--- READING PASSAGE ---
....

The moment he had a lead, Gutierrez sawed off the Falcons in the fourth and fifth, but both Good and Fowlkes hit singles in the sixth inning. Gutierrez was at 104 pitches when he faced Terry Kopp with one out, who smacked the first pitch he got into Stalker’s glove to start a 6-4-3 double play stress-reliever, and that was also the last pitch for Gutierrez in the game. Top 7th, Cory Dew again got stuck, although Tim Stalker also had a hand in a jam with runners on the corners. He threw away Cory Roland’s grounder for a 2-base error, and Joseph McClenon also reached base. Brotman came on with two outs to face Jose Avila, pinch-hitting for Anderson, allowed an RBI single (unearned), and only ended the inning with a K to Good. The Raccoons were still up 4-1, despite being completely invisible in the middle innings. Vince D walked Czachor to begin the eighth before Newman handled Fowlkes’ fly for the first out. Czachor went in a full count to Kopp, who swung through strike three and Delgado threw out Czachor to end the inning. While the Coons’ offense managed to sleepwalk themselves through their last four batting innings, Brett Lillis held the lead together in the ninth, retiring Casillas, Roland, and LeMoine in order to grab the weekend series, the season series, and a winning week for the Critters. 4-1 Furballs. Spencer 2-4; Nunley 2-4, 2B, 2 RBI; Gutierrez 6.0 IP, 6 H, 0 R, 0 BB, 7 K, W (6-7) and 1-2, RBI;

In other news

July 25 – Nashville’s John Muller (.356, 4 HR, 17 RBI) elevates himself to a 20-game winning streak and loses it, all in a day, in the Blue Sox’ double header with the Warriors, which ends in a split overall for the teams as well.
July 25 – A home run by TOP C Jon Gilbert (.212, 3 HR, 10 RBI) lifts Nick Danieley (6-6, 3.24 ERA) and the rest of the Buffaloes to a 1-0 win over the Gold Sox.
July 26 – WAS 3B/SS Guillermo Obando (.279, 4 HR, 28 RBI) is going to miss two weeks with a strained quad.
July 27 – The Indians trade SP Mario Alva (6-10, 3.49 ERA) to the Scorpions for two prospects.
July 27 – SAL OF/1B/2B Raimondo Odescalchi (.254, 10 HR, 43 RBI) will be out for a month with a strained back muscle.
July 28 – The Gold Sox send SP Joao Joo (5-8, 3.76 ERA) to the Miners for RF/LF Max Erickson (.309, 3 HR, 9 RBI).
July 28 – Pacifics and Capitals play 17 innings before the Capitals break through in the top 17th with LF/RF Luis Leija (.231, 0 HR, 1 RBI) driving home the deciding run for his first RBI of the season, giving Washington a 6-5 win.
July 29 – WAS SS Tom McWhorter (.280, 13 HR, 51 RBI) lands his 2,000th base hit in a 7-6 loss to the Pacifics, a ninth-inning home run off LAP MR Rob Owensby (2-2, 2.16 ERA) in the middle of a 4-run rally that just falls short of the goal. McWhorter, 35 years old and a 12-time All Star and twice named FL Player of the Year, has been with the Capitals since 2020. He spent the first 12 years of his career with the Miners. He’s a career .275 batter with 299 HR and 1,183 RBI.

....

--- THE PROBLEM ---
Which Washington players are named in the "In other news" section of the baseball recap?

....

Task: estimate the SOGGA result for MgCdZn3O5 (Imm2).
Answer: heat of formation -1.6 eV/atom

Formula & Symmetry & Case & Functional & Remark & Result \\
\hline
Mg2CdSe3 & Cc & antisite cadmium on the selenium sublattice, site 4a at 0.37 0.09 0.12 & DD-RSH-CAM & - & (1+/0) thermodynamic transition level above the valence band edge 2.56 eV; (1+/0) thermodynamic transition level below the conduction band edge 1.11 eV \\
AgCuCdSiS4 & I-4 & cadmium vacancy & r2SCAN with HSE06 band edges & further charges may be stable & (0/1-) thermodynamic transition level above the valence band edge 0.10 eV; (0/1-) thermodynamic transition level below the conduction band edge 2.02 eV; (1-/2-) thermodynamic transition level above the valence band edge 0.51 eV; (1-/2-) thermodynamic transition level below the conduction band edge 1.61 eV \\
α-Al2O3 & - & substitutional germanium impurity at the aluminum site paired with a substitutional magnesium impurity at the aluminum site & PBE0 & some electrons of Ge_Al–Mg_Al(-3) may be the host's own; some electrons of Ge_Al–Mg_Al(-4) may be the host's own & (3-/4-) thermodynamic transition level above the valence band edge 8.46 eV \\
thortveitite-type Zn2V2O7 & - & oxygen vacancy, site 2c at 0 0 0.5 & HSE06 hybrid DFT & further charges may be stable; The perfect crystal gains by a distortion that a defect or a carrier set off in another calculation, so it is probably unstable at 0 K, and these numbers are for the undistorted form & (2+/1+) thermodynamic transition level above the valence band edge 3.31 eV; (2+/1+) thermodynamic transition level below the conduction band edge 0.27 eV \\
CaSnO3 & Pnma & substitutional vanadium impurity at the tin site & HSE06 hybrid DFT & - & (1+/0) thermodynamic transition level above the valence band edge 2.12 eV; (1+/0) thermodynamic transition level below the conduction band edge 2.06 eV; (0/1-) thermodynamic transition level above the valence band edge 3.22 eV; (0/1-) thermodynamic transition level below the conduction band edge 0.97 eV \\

....

--- RESPONSE BOX ---
Guillermo Obando, Luis Leija, Tom McWhorter